> WHAT NEEDS TO BE DONE: Lines containing the word "shell" in the data below: say how many, with no other text.

##########

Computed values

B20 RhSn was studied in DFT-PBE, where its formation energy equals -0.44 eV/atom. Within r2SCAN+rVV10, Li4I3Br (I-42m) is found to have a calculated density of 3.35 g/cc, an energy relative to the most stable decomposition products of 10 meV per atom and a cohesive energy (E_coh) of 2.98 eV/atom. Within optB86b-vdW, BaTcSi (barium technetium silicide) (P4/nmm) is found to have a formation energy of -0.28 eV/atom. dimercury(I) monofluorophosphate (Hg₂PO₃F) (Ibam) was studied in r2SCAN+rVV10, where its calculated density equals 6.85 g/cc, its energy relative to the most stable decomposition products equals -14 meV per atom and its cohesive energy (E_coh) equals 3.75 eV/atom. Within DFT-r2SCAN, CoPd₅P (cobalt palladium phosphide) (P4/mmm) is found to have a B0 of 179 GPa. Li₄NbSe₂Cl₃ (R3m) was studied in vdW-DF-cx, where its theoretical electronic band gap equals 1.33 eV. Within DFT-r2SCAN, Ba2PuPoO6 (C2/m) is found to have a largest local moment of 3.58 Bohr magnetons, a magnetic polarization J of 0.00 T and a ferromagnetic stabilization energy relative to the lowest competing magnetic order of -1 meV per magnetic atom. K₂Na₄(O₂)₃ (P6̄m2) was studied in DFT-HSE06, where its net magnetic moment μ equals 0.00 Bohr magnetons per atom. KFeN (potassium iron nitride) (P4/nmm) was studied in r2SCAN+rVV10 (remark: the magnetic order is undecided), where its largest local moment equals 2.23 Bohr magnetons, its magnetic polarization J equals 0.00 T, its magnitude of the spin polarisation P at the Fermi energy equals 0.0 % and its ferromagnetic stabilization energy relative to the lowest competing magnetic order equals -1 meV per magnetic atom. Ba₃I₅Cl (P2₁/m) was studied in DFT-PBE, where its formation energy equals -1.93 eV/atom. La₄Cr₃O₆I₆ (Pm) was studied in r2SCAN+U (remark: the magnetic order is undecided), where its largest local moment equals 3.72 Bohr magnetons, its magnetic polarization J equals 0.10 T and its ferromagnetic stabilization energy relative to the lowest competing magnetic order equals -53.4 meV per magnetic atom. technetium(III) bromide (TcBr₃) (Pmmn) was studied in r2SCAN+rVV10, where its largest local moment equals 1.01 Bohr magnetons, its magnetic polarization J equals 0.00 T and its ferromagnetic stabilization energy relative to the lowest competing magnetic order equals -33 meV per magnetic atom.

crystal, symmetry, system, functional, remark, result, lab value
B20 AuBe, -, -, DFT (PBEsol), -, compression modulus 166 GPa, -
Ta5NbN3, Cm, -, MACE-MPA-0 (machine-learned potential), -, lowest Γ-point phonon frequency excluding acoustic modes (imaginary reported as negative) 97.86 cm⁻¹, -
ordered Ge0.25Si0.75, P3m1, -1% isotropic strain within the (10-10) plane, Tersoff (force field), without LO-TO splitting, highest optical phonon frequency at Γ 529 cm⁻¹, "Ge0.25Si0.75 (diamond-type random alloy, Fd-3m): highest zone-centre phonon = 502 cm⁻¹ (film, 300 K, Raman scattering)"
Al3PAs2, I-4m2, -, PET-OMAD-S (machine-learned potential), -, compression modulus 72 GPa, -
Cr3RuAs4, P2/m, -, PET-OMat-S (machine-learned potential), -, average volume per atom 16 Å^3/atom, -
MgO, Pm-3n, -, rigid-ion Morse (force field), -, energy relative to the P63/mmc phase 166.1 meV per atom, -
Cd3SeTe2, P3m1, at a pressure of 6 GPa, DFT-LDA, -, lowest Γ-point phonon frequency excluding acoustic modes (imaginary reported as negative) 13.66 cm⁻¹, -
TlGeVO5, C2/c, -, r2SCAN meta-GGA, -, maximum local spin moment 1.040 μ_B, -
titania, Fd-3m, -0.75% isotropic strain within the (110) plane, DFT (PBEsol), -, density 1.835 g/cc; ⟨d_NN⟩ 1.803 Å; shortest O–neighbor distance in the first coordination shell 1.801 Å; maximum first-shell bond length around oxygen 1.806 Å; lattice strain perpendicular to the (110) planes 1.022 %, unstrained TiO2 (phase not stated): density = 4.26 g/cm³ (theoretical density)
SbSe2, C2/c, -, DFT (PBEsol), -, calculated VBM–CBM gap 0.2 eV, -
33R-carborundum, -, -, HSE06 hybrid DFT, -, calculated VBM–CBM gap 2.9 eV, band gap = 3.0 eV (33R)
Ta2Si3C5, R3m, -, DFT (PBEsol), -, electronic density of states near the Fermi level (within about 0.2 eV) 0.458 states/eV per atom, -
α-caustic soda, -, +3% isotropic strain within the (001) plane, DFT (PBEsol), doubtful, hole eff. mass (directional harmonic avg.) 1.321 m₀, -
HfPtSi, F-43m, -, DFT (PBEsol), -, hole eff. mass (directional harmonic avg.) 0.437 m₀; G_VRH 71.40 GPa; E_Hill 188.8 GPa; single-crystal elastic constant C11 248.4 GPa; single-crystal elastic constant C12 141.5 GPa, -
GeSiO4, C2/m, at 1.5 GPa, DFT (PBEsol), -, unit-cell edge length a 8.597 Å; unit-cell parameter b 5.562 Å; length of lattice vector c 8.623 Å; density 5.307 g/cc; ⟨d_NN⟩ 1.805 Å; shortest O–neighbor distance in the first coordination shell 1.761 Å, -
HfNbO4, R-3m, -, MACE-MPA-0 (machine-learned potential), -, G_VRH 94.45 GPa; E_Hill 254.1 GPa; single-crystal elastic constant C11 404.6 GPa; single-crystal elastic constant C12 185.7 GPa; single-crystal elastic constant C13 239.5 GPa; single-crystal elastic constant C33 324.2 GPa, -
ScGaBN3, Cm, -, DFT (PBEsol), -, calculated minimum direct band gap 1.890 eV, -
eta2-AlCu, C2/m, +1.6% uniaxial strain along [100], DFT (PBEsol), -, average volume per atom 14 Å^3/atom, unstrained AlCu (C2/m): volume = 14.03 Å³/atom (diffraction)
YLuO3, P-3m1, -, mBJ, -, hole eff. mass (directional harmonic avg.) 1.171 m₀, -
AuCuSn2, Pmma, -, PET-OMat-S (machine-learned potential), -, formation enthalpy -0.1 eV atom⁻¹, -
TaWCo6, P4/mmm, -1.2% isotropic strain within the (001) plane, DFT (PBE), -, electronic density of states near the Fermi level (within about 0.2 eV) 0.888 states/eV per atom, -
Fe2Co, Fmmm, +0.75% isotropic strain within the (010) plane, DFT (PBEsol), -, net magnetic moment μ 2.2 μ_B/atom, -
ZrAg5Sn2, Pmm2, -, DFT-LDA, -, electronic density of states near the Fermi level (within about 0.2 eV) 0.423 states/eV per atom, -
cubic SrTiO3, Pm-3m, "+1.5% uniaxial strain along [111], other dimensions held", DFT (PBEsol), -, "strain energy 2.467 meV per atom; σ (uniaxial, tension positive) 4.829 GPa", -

##########

> YOUR SOLUTION: 2